Research Feature > The Indian Memory Project

07Mar10

History is reconstructed by what is left behind – the notes, drawings, pictures and artifacts that tell the tale of a time gone by. The objects by themselves are like museum pieces that provoke interest but it’s only when the stories behind their being are shared that they turn magical. Through the Indian Memory Project, Anusha Yadav attempts to trace the history of Indian settlements and cities through pictures found in personal family albums and archives.

Anusha is partial to history, pictoral history in particular, and was brought up in Jaipur where she says most family albums looked like royal portraits. A photographer by profession, she terms her work as Urban Documentary. And also plans to start a family/corporate picture archiving service which archives all information digitally for future generations. She shares a few pictures from The Indian Memory Project.

Anusha says “I basically write to people, friends, asking people to send photos and I call them for stories and information about the people in it – like an oral history passed through generations.”

Anusha says “Personal archives are more interesting than hired professional portraits (archives of Lala Deen Dayal) because there is more information that can be found about the family, where they are, where did they come from”

Anusha says “Over the years you will notice subtle changes like how women began to pose for photos or even men.
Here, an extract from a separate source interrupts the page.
Simulation summary

formula & system & method & monoclinic angle [degrees] & volume per cation site [Å³] & mean in-plane stress (positive if tensile) [GPa] \\
\hline
monoclinic P21/c Hf$_{0.5}$Zr$_{0.5}$O$_2$ doped with 6.25% Ge on the cation sites & lattice-matched to the polar phase's (001) plane under -2% biaxial strain, own minimum-energy orientation, cation disorder from a single Hf$_{15}$Zr$_{15}$Ge$_2$O$_{64}$ SQS & r2SCAN+rVV10 & 97.5 & 33.67 & -6.5 \\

The comfort levels between a couple or not. It’s of anthropological value.”

Anusha says “Unlike the private archives (like Alkazi) that are sadly not wholly accessible online, I’d like to collect it as an archive for people to see.”

I am intrigued by this project and it would be great to see pictures from all over India of a time that is slowly slipping out of everyone’s memory. Mine is possibly the last generation that saw life with and without a TV. As Anusha says, the energy of the project depends on the quality and the quanity of the contributions. She’s working on a new integrated website design for The Indian Memory Project that will come into effect once she has over 300 pictures and stories. For now, the few that are online are interesting and the stories make you smile. Perhaps, as the website reveals the life of others, we might feel compelled to delve into our personal archives and look at the seemingly everyday pictures of our families with a more appreciative eye – as history recorded for the future world.

<The Indian Memory Project website. To contribute your pictures to the project mail Anusha on indianmemoryproject(at)gmail(dot)com. All pictures featured here are posted with permission from Anusha Yadav. You could also see Anusha’s photography work on her site.>

Via bpb.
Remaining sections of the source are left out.